We ate these with Coleman’s Original English Mustard on the side. They were nothing short of stellar! Since the deep fryer was already going, we decided to make some french fries or rather chips as well to go along with our eggs. Nothing fancy here. We just cut up some russet potatoes

Fries ready to go

and popped them in the fryer at 375° F for 15-17 minutes and sprinkled them with kosher salt and malt vinegar.

Yum!

Awesome!  Unbelievable! Don’t deprive yourself-make these today!

Scotch Eggs

1 lb. bulk sausage-we prefer “hot” but  country-style or herbed would work just fine.

4 hard-boiled large eggs-shells removed

1/2 Cup all-purpose flour

2 raw eggs, beaten lightly

1 Cup Panko

Peanut oil for deep frying

Divide the sausage into four equal portions.
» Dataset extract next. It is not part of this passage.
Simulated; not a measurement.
{"formula": "Hf2Ni3AuAl2", "space_group": "P3m1", "property": "orbital make-up of the electronic states", "method": {"name": "r²SCAN, with Löwdin's projections of the states", "program": "our DFT code", "known_error": "In our tests on 61 crystals, our DFT code and VASP agreed within 0.05 eV on a centre and 1 point on a share nine times in ten, but another choice of orbitals often changes a share by 10 to 60% of itself, and typically moves a centre by 0.1 eV, or by 0.3 for an early metal's d and 0.7 for a metal's p."}, "notes": ["Our DFT code projects the states on free atoms' orbitals, made orthogonal by Löwdin's method, and our own script averages over energy, so counts and shares are approximate.", "A shell's centre is the mean energy of the middle 80% of its filled states, over all its element's atoms, and its marks are the means around their 10% and 90% points. Its count includes its share of the bonds, so a formally empty shell has one too.", "Energies are from the Fermi level, and states are counted down to −12 eV, or −17 for Hf 5d and Al 3p. A shell may have gaps between its marks, so its centre is a mean and needn't be a level. Weight in a distant band can pull a mark far out, and the centre too.", "Densities of states are of both spins, and are converged to about 5%, except beside narrow peaks and in dips. Those at the Fermi level are averaged over about 0.1 eV, so beside a steep edge they take in its tail.", "The rest of the states lies in shells that aren't named, such as most elements' outer s, or in no orbital, as between the atoms. Most metals' empty p shells aren't projected on, so their neighbours' counts and shares take in part of that weight.", "These states are calculated without spin–orbit coupling, which would split Au 5d and Hf 5d."], "values": {"filled_shells": {"Hf 5d": {"electrons_per_atom": 3.1, "centre_eV": -2.72, "lower_mark_eV": -6.2, "upper_mark_eV": -0.5}, "Ni 3d": {"electrons_per_atom": 8.8, "centre_eV": -2.23, "lower_mark_eV": -3.5, "upper_mark_eV": -1.2}, "Au 5d": {"electrons_per_atom": 9.4, "centre_eV": -5.99, "lower_mark_eV": -6.8, "upper_mark_eV": -4.0}, "Al 3p": {"electrons_per_atom": 2.6, "centre_eV": -3.29, "lower_mark_eV": -6.9, "upper_mark_eV": -0.5}}, "states_at_the_fermi_level_per_eV_per_atom": 0.23, "mean_states_per_eV_per_atom_in_ranges_from_the_fermi_level": {"−1.5 to 0 eV": 0.73, "−0.3 to 0 eV": 0.32, "0 to 0.3 eV": 0.3, "0 to 1.5 eV": 0.38}, "shares_at_the_fermi_level_percent": {"Hf 5d": 41, "Ni 3d": 29, "Al 3p": 16, "Au 5d": 2, "the rest": 12}, "states_at_the_fermi_level_per_eV_per_atom_of_its_element": {"Hf 5d": 0.37, "Ni 3d": 0.17, "Au 5d": 0.041, "Al 3p": 0.15}}, "structure": {"cell": {"a": 4.138, "c": 8.184}, "sites": [["Hf", "1a", 0, 0, 0], ["Hf", "1b", "1/3", "2/3", 0.4704], ["Ni", "1a", 0, 0, 0.3156], ["Ni", "1a", 0, 0, 0.6413], ["Ni", "1b", "1/3", "2/3", 0.1527], ["Au", "1b", "1/3", "2/3", 0.8206], ["Al", "1c", "2/3", "1/3", 0.2391], ["Al", "1c", "2/3", "1/3", 0.6974]], "relaxed_in": "r²SCAN", "starting_structure": "a calculated one from the Open Quantum Materials Database"}, "ground_state": {"method": "r²SCAN", "program": "our DFT code", "energy_above_hull_meV_per_atom": 2, "magnetic_order": "none"}, "notes_on_the_results": {"notes": ["Within 1.5 eV of the Fermi level the density of states, per eV and atom and averaged over about 0.1 eV, is highest (1.97) at the lower end of that range. Within 1.5 eV of the Fermi level it is lowest (0.19) at the upper end of that range."]}, "run_times": {"this_property": ["Our DFT code, r²SCAN single point with density of states (8 atoms, 500 k-points, 2,592-point k-mesh for the density of states): 28 s on 16 vCPUs (AMD EPYC)."]}}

Flatten into thin circles. Place an egg in the center of each round. Enclose each egg completely in the sausage. Dredge the sausage-coated eggs in flour, dip them in the raw egg and then roll them in the Panko until they are entirely coated. In a deep fryer heat peanut oil to 365° F. Fry Scotch Eggs two at a time for 10 minutes. Transfer to paper towels and salt and pepper as desired.